▶ WORK INSTRUCTIONS: Only one span of the listing below should come back. It runs from the line with "orthorhombic strontium monoaluminate" through the line with "0.620 states/eV per atom", and each of its lines must be reproduced exactly.

▶ GIVEN RECORDS:
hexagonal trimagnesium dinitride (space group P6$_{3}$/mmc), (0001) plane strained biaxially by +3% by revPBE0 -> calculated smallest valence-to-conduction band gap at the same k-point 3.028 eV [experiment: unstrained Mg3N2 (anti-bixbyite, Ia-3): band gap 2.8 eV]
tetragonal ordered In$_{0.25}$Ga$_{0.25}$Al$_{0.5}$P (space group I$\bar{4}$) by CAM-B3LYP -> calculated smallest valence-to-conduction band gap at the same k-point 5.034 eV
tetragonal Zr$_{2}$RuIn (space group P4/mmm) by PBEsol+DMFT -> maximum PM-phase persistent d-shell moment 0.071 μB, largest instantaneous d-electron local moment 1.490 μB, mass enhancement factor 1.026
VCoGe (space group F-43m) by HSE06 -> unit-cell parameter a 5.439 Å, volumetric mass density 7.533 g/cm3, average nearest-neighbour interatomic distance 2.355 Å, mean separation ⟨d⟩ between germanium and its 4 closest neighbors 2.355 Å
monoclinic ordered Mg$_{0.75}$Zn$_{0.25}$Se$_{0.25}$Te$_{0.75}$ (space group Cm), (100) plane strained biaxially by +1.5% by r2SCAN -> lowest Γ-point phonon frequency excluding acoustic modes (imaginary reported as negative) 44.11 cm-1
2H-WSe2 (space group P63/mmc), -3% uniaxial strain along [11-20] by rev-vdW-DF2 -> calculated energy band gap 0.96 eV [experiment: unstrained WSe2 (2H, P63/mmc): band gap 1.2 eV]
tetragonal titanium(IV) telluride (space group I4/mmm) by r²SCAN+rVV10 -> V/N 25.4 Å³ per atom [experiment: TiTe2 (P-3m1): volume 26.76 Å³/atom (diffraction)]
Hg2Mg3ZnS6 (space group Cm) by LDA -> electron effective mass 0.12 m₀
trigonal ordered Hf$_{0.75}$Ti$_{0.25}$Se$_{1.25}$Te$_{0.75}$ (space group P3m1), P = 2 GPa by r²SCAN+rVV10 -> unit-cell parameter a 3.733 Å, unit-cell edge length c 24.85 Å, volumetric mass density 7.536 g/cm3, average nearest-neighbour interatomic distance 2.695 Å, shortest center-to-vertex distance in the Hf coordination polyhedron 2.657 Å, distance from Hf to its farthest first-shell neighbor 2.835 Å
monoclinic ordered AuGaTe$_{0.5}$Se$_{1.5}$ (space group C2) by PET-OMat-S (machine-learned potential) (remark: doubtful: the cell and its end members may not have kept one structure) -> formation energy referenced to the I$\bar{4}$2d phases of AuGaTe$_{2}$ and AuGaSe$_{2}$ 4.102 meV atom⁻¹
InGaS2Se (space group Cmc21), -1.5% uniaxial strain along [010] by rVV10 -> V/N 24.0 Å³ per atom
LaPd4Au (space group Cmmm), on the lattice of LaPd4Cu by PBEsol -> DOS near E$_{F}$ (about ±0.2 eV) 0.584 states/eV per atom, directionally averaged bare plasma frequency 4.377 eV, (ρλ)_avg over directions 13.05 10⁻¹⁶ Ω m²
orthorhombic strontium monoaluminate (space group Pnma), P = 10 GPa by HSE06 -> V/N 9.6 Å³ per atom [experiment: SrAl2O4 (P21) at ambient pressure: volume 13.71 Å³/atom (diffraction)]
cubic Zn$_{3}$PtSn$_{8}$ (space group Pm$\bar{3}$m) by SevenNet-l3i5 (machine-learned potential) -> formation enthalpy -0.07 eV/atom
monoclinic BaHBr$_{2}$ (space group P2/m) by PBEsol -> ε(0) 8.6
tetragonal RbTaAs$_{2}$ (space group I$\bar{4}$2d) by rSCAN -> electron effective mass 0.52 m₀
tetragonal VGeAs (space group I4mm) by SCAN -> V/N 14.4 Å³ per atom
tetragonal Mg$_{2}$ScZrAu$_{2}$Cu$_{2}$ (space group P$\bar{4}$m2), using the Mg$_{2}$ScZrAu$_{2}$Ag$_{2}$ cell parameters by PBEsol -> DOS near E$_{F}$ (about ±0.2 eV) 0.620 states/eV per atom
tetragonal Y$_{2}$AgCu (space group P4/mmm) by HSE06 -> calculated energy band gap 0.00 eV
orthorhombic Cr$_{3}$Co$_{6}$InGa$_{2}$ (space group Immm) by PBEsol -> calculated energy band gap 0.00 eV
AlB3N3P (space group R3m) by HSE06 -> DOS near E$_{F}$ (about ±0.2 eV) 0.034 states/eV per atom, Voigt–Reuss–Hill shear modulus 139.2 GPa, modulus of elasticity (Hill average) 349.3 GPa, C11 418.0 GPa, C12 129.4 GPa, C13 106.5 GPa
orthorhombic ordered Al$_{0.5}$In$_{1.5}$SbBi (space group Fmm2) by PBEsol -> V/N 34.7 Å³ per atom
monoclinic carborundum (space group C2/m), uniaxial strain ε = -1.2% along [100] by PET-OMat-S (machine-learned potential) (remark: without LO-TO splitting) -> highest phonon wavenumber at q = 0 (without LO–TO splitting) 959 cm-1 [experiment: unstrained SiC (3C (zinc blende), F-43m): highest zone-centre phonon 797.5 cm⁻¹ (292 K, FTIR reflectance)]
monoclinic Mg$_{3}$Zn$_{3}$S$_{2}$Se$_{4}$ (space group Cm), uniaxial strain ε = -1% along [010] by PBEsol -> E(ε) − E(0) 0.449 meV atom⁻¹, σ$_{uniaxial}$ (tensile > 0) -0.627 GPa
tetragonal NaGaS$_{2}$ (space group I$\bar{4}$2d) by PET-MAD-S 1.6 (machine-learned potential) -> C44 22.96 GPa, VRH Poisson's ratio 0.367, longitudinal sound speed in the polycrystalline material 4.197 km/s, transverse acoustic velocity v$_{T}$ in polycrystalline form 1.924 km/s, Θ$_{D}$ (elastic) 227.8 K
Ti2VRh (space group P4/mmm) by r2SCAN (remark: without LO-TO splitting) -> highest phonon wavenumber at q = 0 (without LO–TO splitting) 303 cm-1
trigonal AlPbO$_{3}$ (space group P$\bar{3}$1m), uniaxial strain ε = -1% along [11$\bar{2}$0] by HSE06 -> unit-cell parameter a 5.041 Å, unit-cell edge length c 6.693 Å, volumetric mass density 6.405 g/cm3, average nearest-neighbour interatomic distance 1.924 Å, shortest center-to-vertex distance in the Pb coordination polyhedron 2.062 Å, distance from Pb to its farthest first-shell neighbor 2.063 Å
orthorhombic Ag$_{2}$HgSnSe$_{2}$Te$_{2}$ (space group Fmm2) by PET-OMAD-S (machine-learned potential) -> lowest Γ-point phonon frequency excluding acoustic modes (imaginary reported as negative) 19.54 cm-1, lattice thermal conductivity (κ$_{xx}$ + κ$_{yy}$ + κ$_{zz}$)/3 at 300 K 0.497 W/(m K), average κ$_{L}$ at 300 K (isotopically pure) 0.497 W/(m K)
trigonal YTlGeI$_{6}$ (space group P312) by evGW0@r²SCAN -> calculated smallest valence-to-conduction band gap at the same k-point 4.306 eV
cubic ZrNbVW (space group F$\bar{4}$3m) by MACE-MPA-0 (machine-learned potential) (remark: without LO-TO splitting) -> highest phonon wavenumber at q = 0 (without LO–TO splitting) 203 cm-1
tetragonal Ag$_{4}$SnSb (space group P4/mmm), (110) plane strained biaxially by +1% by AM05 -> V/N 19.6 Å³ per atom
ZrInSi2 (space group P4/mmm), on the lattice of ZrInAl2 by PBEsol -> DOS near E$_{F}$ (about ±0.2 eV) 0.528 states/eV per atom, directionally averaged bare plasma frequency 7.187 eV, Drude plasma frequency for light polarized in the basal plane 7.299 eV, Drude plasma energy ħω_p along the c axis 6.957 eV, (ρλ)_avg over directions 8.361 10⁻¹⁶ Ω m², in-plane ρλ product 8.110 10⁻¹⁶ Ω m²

▶ SOLUTION:
orthorhombic strontium monoaluminate (space group Pnma), P = 10 GPa by HSE06 -> V/N 9.6 Å³ per atom [experiment: SrAl2O4 (P21) at ambient pressure: volume 13.71 Å³/atom (diffraction)]
cubic Zn$_{3}$PtSn$_{8}$ (space group Pm$\bar{3}$m) by SevenNet-l3i5 (machine-learned potential) -> formation enthalpy -0.07 eV/atom
monoclinic BaHBr$_{2}$ (space group P2/m) by PBEsol -> ε(0) 8.6
tetragonal RbTaAs$_{2}$ (space group I$\bar{4}$2d) by rSCAN -> electron effective mass 0.52 m₀
tetragonal VGeAs (space group I4mm) by SCAN -> V/N 14.4 Å³ per atom
tetragonal Mg$_{2}$ScZrAu$_{2}$Cu$_{2}$ (space group P$\bar{4}$m2), using the Mg$_{2}$ScZrAu$_{2}$Ag$_{2}$ cell parameters by PBEsol -> DOS near E$_{F}$ (about ±0.2 eV) 0.620 states/eV per atom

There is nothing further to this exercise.